Since then, every government has said it wanted to sell the banks, but this has not been strictly true. The mid-1990s were a ripe time to sell, Israel was enjoying a deluge of foreign investors arriving hot on the heels of the Oslo accords. Indeed, in 1993 Union Bank (Bank Igud) was sold after being split from Leumi, in 1994 Mizrahi was sold off, and in 1997 Hapoalim went too.

But the politicians kept their hands on Leumi and Discount, which was a serious mistake. Drunk on power, they wanted to keep their oars in the capital market and to appoint to the heads of the banks those who could show their gratitude.

There are those that see the faults in the options plan, they fear questionable parties will take over Leumi. But that's a false worry as the supervisor of the banks won't let it happen, and as they know that, and they're not out to make losses, so the same individuals won't head into the adventure. There are others that complain about distributing the options, but that's a false cry too.

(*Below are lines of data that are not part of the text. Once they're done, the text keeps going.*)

# ML estimates for possibly hypothetical materials (not calculations)

## SrPtSn3 in I4mm, #107
ML-r2SCAN results
remark: without LO-TO splitting
highest zone-center phonon: 180 cm⁻¹

## ZnSiF6 (zinc silicofluoride) in P-31c, #163
ML-r2SCAN results
remark: without LO-TO splitting
highest zone-center phonon: 779 cm⁻¹

## MgHg2ZnTe4 in I-4, #82
ML-r2SCAN+rVV10 results
remark: without LO-TO splitting
highest zone-center phonon: 262 cm⁻¹

## ScFeAl2 in F-43m, #216
ML-r2SCAN results
remark: without LO-TO splitting
highest zone-center phonon: 347 cm⁻¹

## Sc2(TeO3)3 (scandium(III) tellurite) in Pnma, #62
ML-r2SCAN results
remark: without LO-TO splitting
highest zone-center phonon: 831 cm⁻¹

## GeBi2S8 in P-62m, #189
ML-r2SCAN+rVV10 results
remark: without LO-TO splitting
highest zone-center phonon: 496 cm⁻¹

## GeB2O5 in P1, #1
ML-r2SCAN+U results
remark: without LO-TO splitting
highest zone-center phonon: 1489 cm⁻¹

## YMnO2(BO3) in P-1, #2
ML-r2SCAN+U+rVV10 results
remark: without LO-TO splitting
highest zone-center phonon: 1291 cm⁻¹

## Ag2CoSn3Se8 in R-3m
ML-r2SCAN results
remark: without LO-TO splitting
highest zone-center phonon: 235 cm⁻¹

## CsVWO6 in Ima2, #46
ML-r2SCAN+U results
remark: without LO-TO splitting
highest zone-center phonon: 982 cm⁻¹

## Y3Zn4Cr3Ga2Te16 in R-3m, #166
ML-r2SCAN results
remark: without LO-TO splitting
highest zone-center phonon: 242 cm⁻¹

## NiCo2F6 in Pm, #6
ML-r2SCAN+U results
remark: without LO-TO splitting
highest zone-center phonon: 515 cm⁻¹

## Ca5MgS6 in C2/m, #12
ML-r2SCAN results
remark: without LO-TO splitting
highest zone-center phonon: 303 cm⁻¹

## TlFeSe2 in C2/m
ML-r2SCAN+rVV10 results
remark: without LO-TO splitting
highest zone-center phonon: 300 cm⁻¹

## LiPuBr6 in C2/m, #12
ML-PBEsol+U results
remark: without LO-TO splitting
highest zone-center phonon: 257 cm⁻¹

## Zr3Se in I-4, #82
ML-r2SCAN results
remark: without LO-TO splitting
highest zone-center phonon: 239 cm⁻¹

## Li2BaCa2Ge2Te4Se2 in R-3m, #166
ML-r2SCAN+rVV10 results
remark: without LO-TO splitting
highest zone-center phonon: 338 cm⁻¹

## Ti15GeO32 in P-4m2, #115
ML-r2SCAN results
remark: without LO-TO splitting
highest zone-center phonon: 870 cm⁻¹

## Al3RhO6 in R3, #146
ML-r2SCAN results
remark: without LO-TO splitting
highest zone-center phonon: 746 cm⁻¹

## MgTi4V7O16 in R-3m, #166
ML-r2SCAN+U results
remark: without LO-TO splitting
highest zone-center phonon: 690 cm⁻¹

## Sr2ZnF6 in I4/mmm, #139
ML-r2SCAN results
remark: without LO-TO splitting
highest zone-center phonon: 495 cm⁻¹

## LaLu3Sn2O10 in I-42m, #121
ML-r2SCAN results
remark: without LO-TO splitting
highest zone-center phonon: 708 cm⁻¹

## Ti(SO3)2 (titanium(IV) sulfite) in P21/c, #14
ML-r2SCAN results
remark: without LO-TO splitting
highest zone-center phonon: 1090 cm⁻¹

## Be5NiTe6 in P42/mmc, #131
ML-r2SCAN+rVV10 results
remark: without LO-TO splitting
highest zone-center phonon: 558 cm⁻¹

The real alternative is the status quo, with no sale, no money and leaving the bank in the hands of its managers, or selling to the general public. Admittedly the options plans leaves the managers in place and in charge, but within a short time somebody will snap up the shares and will take over the bank, as it should be.

And so that everyone will make the most out of the process, the PR campaign should be on full throttle, to explain to the public the value of their options. One proviso: the plan should allow for the immediate trade in the options, which would stop the state from getting back in the game - every investor's nightmare, putting up the money only to see the state get back into control.

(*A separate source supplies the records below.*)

crystal  method  remark  result
face-centered cubic Pt (111)/tetragonal AlInAs2 (100) [zincblende (110)]  ML-r2SCAN+rVV10 with HSE06 band edges  this method failed a lab check  E_c − E_F at the interface 0.5 eV
junction between PbTiO3 and Sr0.5Pb0.5Zr0.25Sn0.75O3 on Ba0.5Pb0.5TiO3(001)  an ML model of a dielectric-dependent hybrid + SOC  this method failed a lab check  E_c(second layer) - E_c(first layer) 1.4 eV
Compound, Symmetry, System, Theory, Remark, Result
ZnScO2, R-3m, "neutral O vacancy, O-rich", ML-r2SCAN, -, formation energy 5.36 eV
amorphous Zr55Cu30Ca15 oxide, -, -, ML-r2SCAN, a learned potential made the glass, ε_s 20.1
"amorphous silver-niobium-germanium-sulfur (34 at.% Ag, 30 at.% Nb, 31 at.% Ge and 5 at.% S)", -, -, ML-r2SCAN+rVV10, a learned potential made the glass, modulus of elasticity 84 GPa
tetragonal BaTe3(100)/tetragonal BaSe3(100) heterojunction, -, -, ML-r2SCAN+rVV10 with HSE06 band edges, -, valence band step from BaSe3 to BaTe3 0.31 eV
CuSi2O5, Pmmn, at 300 kelvin, ML-r2SCAN, -, lattice thermal conductivity κ_pure of isotopically pure material 7.2 W/m-K
Rh14CuLa2Ca10Sr2, Cmmm, -, ML-r2SCAN, -, estimated E_g 0.00 eV
junction between AlxGa1−xAs (x = 0.9375) and Si1−xGex (x = 0.875) (substrate: Al0.75Ga0.25As(001)), -, -, ML-HSE06 + SOC, this method failed a lab check, conduction band step from Al0.9375Ga0.0625As to Si0.125Ge0.875 -0.04 eV
junction between Al0.5Ga0.5P0.8125Sb0.1875 and In0.0625Al0.9375P0.625Sb0.375 (substrate: GaAs(001)), -, -, ML-HSE06 + SOC, this method failed a lab check, conduction band step from Al0.5Ga0.5P0.8125Sb0.1875 to In0.0625Al0.9375P0.625Sb0.375 -0.03 eV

The plan's advantage is not in encouraging private consumption or increasing activity in the capital market, but rather the immediate sale of Leumi, with no going back. The government cannot get cold feet in the middle of the game and give in to political presure as it did with Bezeq's privatization.

The economic benefits will emerge when finally there are private owners running Leumi and Discount, which will hone management, make new and far-reaching changes (see Hapoalim and Mizrahi), and contribute to the growth and development of the economy.